The board approved spending $189 for a laser printer from Lasers Edge, Champaign; and $1,247.50 to village attorney Jack Waaler for his work on policies and other matters. The board also scheduled a police committee meeting at 7 p.m. Tuesday, Jan. 19.

From the water department came a report by Water Superintendent Rick Chenoweth of a minor water leak. Also, Cox reported he was unable to confirm that privacy laws would require the village to change its practice of sending water bills on postcards.

Winners of the village Christmas lighting contest were announced. First place went to Jim and Carla Bina. Other winners were Judy Atkins, second place; Brian and Jody Bina, third place; and Brian Heiser, fourth place.

DEBRA RAWLINGS
The Rantoul Press, www.rantoulpress.com

Officials put brakes on new golf-cart rules

MANSFIELD – Village trustees decided not to pass an ordinance for golf-cart use on village streets Monday evening. Trustee Bambie Roy said a new state law that requires owners to register low-speed vehicles with the Secretary of State's office should cover golf carts.

Trustees Don Deffenbaugh and Jeff Lindenbaum were not sure if the state's low-speed-vehicle law pertained to golf carts because of the law's speed provisions. The new law requires vehicles to have a speed of at least 20 mph but not exceeding 25 mph.

Lindenbaum said he would check with the Illinois Department of Transportation to see if this law included golf carts. Roy said IDOT explained to her in October that it did include golf carts.

Owners of low-speed vehicles will need to register through the Secretary of State's office and receive a registration sticker before driving them on village streets.

According to Roy, registered golf carts will be allowed on any street where the speed limit is 30 mph or less, and drivers will be allowed to cross any street that is 45 mph or less. She said that this includes U.S. 150, which runs through the village.

In other news, Treasurer Don Wack said the Illinois Department of Transportation reimbursed the village $6,200 for the water-main relocation project completed in 2009. He said this money went into the operations and maintenance fund.

MARGO L. DILL, N-G Correspondent

City sells land parcel to company

FARMER CITY – Council members approved the sale of one parcel of city-owned land and took the first step in the potential sale of another.

A single bid from Next Generation, Inc. of $9,413 was approved for 3.621 acres on Depot road. The local farm bulk chemical company is again purchasing land adjacent to its present location.

The purchase per-acre price of $2,600 is the same as the company successfully offered late last year for nearly the same size parcel. Officials said the company has no immediate plans to expand, but desired the adjacent parcels for future possibilities.

Council members also approved a resolution that is the first step to sell a 14.13 acre parcel, also on Depot Road. But at least one council member was wary.

"What's the big hurry to sell it?" asked Councilman Tom McNutt, who pointed out that it is the city's only remaining piece of saleable commercial property.
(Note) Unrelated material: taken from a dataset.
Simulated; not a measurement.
{"formula": "CaBr4", "space_group": "P-1", "property": "electric field gradients and quadrupole couplings", "method": {"name": "r²SCAN+rVV10", "program": "dft", "known_error": "In our tests on 74 crystals, 83 quadrupole couplings of various elements lay typically 10% from the measured ones, and within 25% four times in five, though small ones can be far off."}, "notes": ["The gradients are for atoms at rest. Vzz is the tensor's principal value of largest size. A coupling is the size of eQVzz/h, for the isotope's tabulated quadrupole moment Q (Stone, IAEA, INDC(NDS)-0833, 2021). A site's number counts its element's sites in the structure's order.", "The remaining notes are on the crystal's structure and ground state.", "The gap of a halide in r²SCAN+rVV10 is typically 25 to 35% too narrow, by our tests."], "structure": {"cell": {"a": 5.564, "b": 7.809, "c": 7.986, "alpha": 69.92, "beta": 86.03, "gamma": 69.92}, "sites": [["Ca", "2i", 0.1508, 0.1742, 0.1101], ["Br", "2i", 0.0973, 0.658, 0.6086], ["Br", "2i", 0.2194, 0.5088, 0.1624], ["Br", "2i", 0.2805, 0.9713, 0.854], ["Br", "2i", 0.3837, 0.8122, 0.4222]], "relaxed_in": "r²SCAN+rVV10", "starting_structure": "a calculated one from the Alexandria database"}, "values": {"sites": {"Ca": {"Vzz_1e21_V_per_m2": 1.29, "asymmetry": 0.3, "isotope": "43Ca", "quadrupole_coupling_size_MHz": 1.27, "highest_NQR_line_MHz": 0.269}, "Br1": {"Vzz_1e21_V_per_m2": 100, "asymmetry": 0.11, "Vzz_axis": "towards a neighbouring Br", "isotope": "79Br", "quadrupole_coupling_size_MHz": 750, "highest_NQR_line_MHz": 376}, "Br2": {"Vzz_1e21_V_per_m2": 26.5, "asymmetry": 0.13, "Vzz_axis": "towards a neighbouring Br", "isotope": "79Br", "quadrupole_coupling_size_MHz": 198, "highest_NQR_line_MHz": 99.3}, "Br3": {"Vzz_1e21_V_per_m2": 9.07, "asymmetry": 0.65, "Vzz_axis": "at 82° to its shortest bond (to Ca)", "isotope": "79Br", "quadrupole_coupling_size_MHz": 67.7, "highest_NQR_line_MHz": 36.2}, "Br4": {"Vzz_1e21_V_per_m2": 75.2, "asymmetry": 0.14, "Vzz_axis": "towards a neighbouring Br", "isotope": "79Br", "quadrupole_coupling_size_MHz": 562, "highest_NQR_line_MHz": 282}}}, "ground_state": {"method": "r²SCAN+rVV10", "program": "dft", "energy_above_hull_meV_per_atom": 16, "magnetic_order": "none"}, "notes_on_the_results": {"notes": ["By Löwdin's projections, Br1's p orbital along the axis of Vzz holds 1.11 electrons, and the two across it 1.94 each on average; Br2's p orbital along the axis of Vzz holds 1.62 electrons, and the two across it 1.87 each on average; Br4's p orbital along the axis of Vzz holds 1.27 electrons, and the two across it 1.94 each on average. These counts move charge from anions to cations, so they compare only between sites with like neighbours, and to about 0.03 electron. In our tests such counts followed large changes of a gradient, but not always those of about 10%."]}, "run_times": {"this_property": ["r²SCAN+rVV10 single point with electric field gradients (10 atoms, 140 k-points): 11 s on 16 vCPUs (Intel Xeon).", "r²SCAN+rVV10 single point (10 atoms, 140 k-points): 7 s on 16 vCPUs (AMD EPYC).", "Together these used 4.8 vCPU-minutes."]}}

According to City Manager Trent Smith the resolution is the first of three steps and would be followed by a property assessment and advertisement for bids.

The council voted to take the first step by unanimously approving the resolution. Councilman Joe Newberry was absent.
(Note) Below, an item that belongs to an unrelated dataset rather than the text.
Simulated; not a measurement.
{"formula": "AgBiZnF6", "space_group": "P-31c", "property": "dielectric response", "method": {"name": "r²SCAN perturbation theory, at 0 K", "program": "dft", "known_error": "In our tests of r²SCAN on salts of Pb or Bi, without spin–orbit coupling, no electronic permittivity under 10 was compared with a measurement."}, "notes": ["The indices and the reflectance, at normal incidence, hold well below the gap and above the vibrations, and the polarisability is by Clausius and Mossotti's relation. A single permittivity is a mean over directions, and the single index and the reflectance follow from the mean electronic permittivity. The principal indices are listed lowest first, and the birefringence is their spread.", "Tensors have x along a and y in the plane of a and b, and a Born tensor is that of the atom at its site's listed position, with a row for each direction of the field.", "The listed frequencies are harmonic, at Γ and transverse, with each degenerate set given once, and a negative one is imaginary. Stability away from Γ wasn't calculated.", "The remaining notes are on the crystal's structure and ground state.", "r²SCAN puts Cu's and Ag's filled d levels too high, so such a compound's gap is typically 1 to 2 eV too narrow, and can close.", "With spin–orbit coupling a gap in r²SCAN is usually too narrow, so it needn't be nearer the real one than the gap without."], "values": {"static_permittivity": null, "electronic_permittivity": 2.78, "ionic_permittivity": null, "refractive_index": 1.67, "principal_refractive_indices": [1.599, 1.702, 1.702], "birefringence": 0.102, "reflectance_below_the_gap": 0.063, "electronic_polarisability_Å3_per_formula_unit": 12.2, "static_permittivity_tensor": null, "electronic_permittivity_tensor": [[2.9, 0, 0], [0, 2.9, 0], [0, 0, 2.56]], "born_charges_e": [{"site": "Ag", "mean": 1.42, "tensor": [[1.46, 0.12, 0], [-0.12, 1.46, 0], [0, 0, 1.35]]}, {"site": "Bi", "mean": 4.03, "tensor": [[4.52, 0, 0], [0, 4.52, 0], [0, 0, 3.06]]}, {"site": "Zn", "mean": 2.27, "tensor": [[2.56, 0, 0], [0, 2.56, 0], [0, 0, 1.69]]}, {"site": "F", "mean": -1.29, "tensor": [[-1.83, -0.25, 0.44], [-0.15, -1.01, -0.25], [0.53, -0.23, -1.02]]}], "infrared_active_frequencies_cm-1": [-67, 56, 65, 89, 98, 129, 149, 190, 195, 271, 271, 297, 329, 357], "permittivity_that_each_adds": null, "other_optical_frequencies_cm-1": [-47, 41, 67, 78, 125, 144, 157, 161, 186, 197, 200, 256, 275, 321, 343, 394, 400, 401, 415, 423], "highest_polar_longitudinal_frequency_cm-1": 425}, "structure": {"cell": {"a": 5.835, "c": 9.334}, "sites": [["Ag", "2b", 0, 0, 0], ["Bi", "2c", "1/3", "2/3", 0.25], ["Zn", "2d", "2/3", "1/3", 0.25], ["F", "12i", 0.0307, 0.3795, 0.6336]], "relaxed_in": "r²SCAN", "starting_structure": "a calculated one from the Alexandria database"}, "ground_state": {"method": "r²SCAN", "program": "dft", "energy_above_hull_meV_per_atom": 95, "magnetic_order": "none"}, "notes_on_the_results": {"notes": ["The static permittivity is too unsure to count as a result. A vibration at Γ is imaginary, at 67i cm⁻¹, so in r²SCAN the crystal would distort, unless zero-point motion or heat holds it. The ions' response holds only at a minimum. Moving the atoms along the vibration at 67i cm⁻¹ would lower the space group to P31c. From the electrons and the real vibrations alone, the static permittivity would be 11.0 in the plane of a and b and 5.72 along c, with a mean of 9.23. That leaves out a polar vibration that came out imaginary or at zero, so a real crystal's value may be far higher for a field along that vibration's dipole.", "The lowest optical vibration's kinetic energy is 75% F and 13% Bi, and the highest one's 100% F.", "The structure's symmetry forbids piezoelectricity."]}, "run_times": {"this_property": ["r²SCAN DFPT Γ-point phonons, permittivity and Born charges with their ground state (18 atoms, 48 k-points, further k-points of its own for the field's response): 75 s on 16 vCPUs (Intel Xeon)."]}}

The council also supported a mayoral proclamation in favor of the Farmer City Fire Protection District's referendum proposal, which asks voters to approve an ambulance district tax on the Feb 2 primary ballot.

Mayor Delwin "Buster" Kirby and Smith both emphasized that the community will be without local ambulance service if the referendum proposal fails.
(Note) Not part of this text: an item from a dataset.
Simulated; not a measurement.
{"formula": "MgSbAsO6", "space_group": "P-31c", "property": "electric field gradients and quadrupole couplings", "method": {"name": "r²SCAN", "program": "dft", "known_error": "In our tests on 74 crystals, 83 quadrupole couplings of various elements lay typically 10% from the measured ones, and within 25% four times in five, though small ones can be far off."}, "notes": ["The gradients are for atoms at rest. Vzz is the tensor's principal value of largest size. A coupling is the size of eQVzz/h, for the isotope's tabulated quadrupole moment Q (Stone, IAEA, INDC(NDS)-0833, 2021).", "Spin–orbit coupling is left out, which can move the gradients at and beside Sb. In our tests it moved some heavy elements' by next to nothing, and Bi's in Bi₂Se₃ by over half.", "The remaining notes are on the crystal's structure and ground state.", "The gap in r²SCAN is typically 20 to 30% too narrow, by our tests."], "values": {"sites": {"Mg": {"Vzz_1e21_V_per_m2": -0.088, "asymmetry": 0.0, "isotope": "25Mg", "quadrupole_coupling_size_MHz": 0.426, "highest_NQR_line_MHz": 0.128}, "Sb": {"Vzz_1e21_V_per_m2": 6.8, "asymmetry": 0.0, "isotope": "121Sb", "quadrupole_coupling_size_MHz": 89.3, "highest_NQR_line_MHz": 26.8}, "As": {"Vzz_1e21_V_per_m2": 1.79, "asymmetry": 0.0, "Vzz_axis": "along c", "isotope": "75As", "quadrupole_coupling_size_MHz": 13.5, "highest_NQR_line_MHz": 6.73}, "O": {"Vzz_1e21_V_per_m2": -11.9, "asymmetry": 0.61, "isotope": "17O", "quadrupole_coupling_size_MHz": 7.38, "highest_NQR_line_MHz": 2.08}}}, "structure": {"cell": {"a": 4.981, "c": 9.041}, "sites": [["Mg", "2b", 0, 0, 0], ["Sb", "2c", "1/3", "2/3", 0.25], ["As", "2d", "2/3", "1/3", 0.25], ["O", "12i", 0.0216, 0.3677, 0.6354]], "relaxed_in": "r²SCAN", "starting_structure": "a calculated one from the Alexandria database"}, "ground_state": {"method": "r²SCAN", "program": "dft", "energy_above_hull_meV_per_atom": 51, "magnetic_order": "none"}, "notes_on_the_results": {"notes": ["By Löwdin's projections, As's p orbital along the axis of Vzz holds 0.66 electrons, and the two across it 0.67 each on average. These counts move charge from anions to cations, so they compare only between sites with like neighbours, and to about 0.03 electron. In our tests an imbalance of under 0.2 electron followed the gradient poorly."]}, "run_times": {"this_property": ["r²SCAN single point with electric field gradients (18 atoms, 256 k-points): 12 s on 4 vCPUs (AMD EPYC).", "r²SCAN single point (18 atoms, 256 k-points): 12 s on 4 vCPUs (AMD EPYC).", "Together these used 96 vCPU-seconds."]}}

At its Jan. 18 meeting, the council will likely vote in support of the second phase of improvements to city-owned Weedman Park. Pastor Mike Jenkins, representing the Kiwanis Club, said the community's choice for the next round of improvements was a new swing set.

The city was asked to contribute $7,000, but Kirby indicated that a decision on that will likely wait for the city's new fiscal year, which begins May 1. The total project is expected to cost $12,000, including resurfacing beneath the swings. Jenkins said Baum Chevrolet will contribute $2,000 and First Baptist Church will donate $1,000.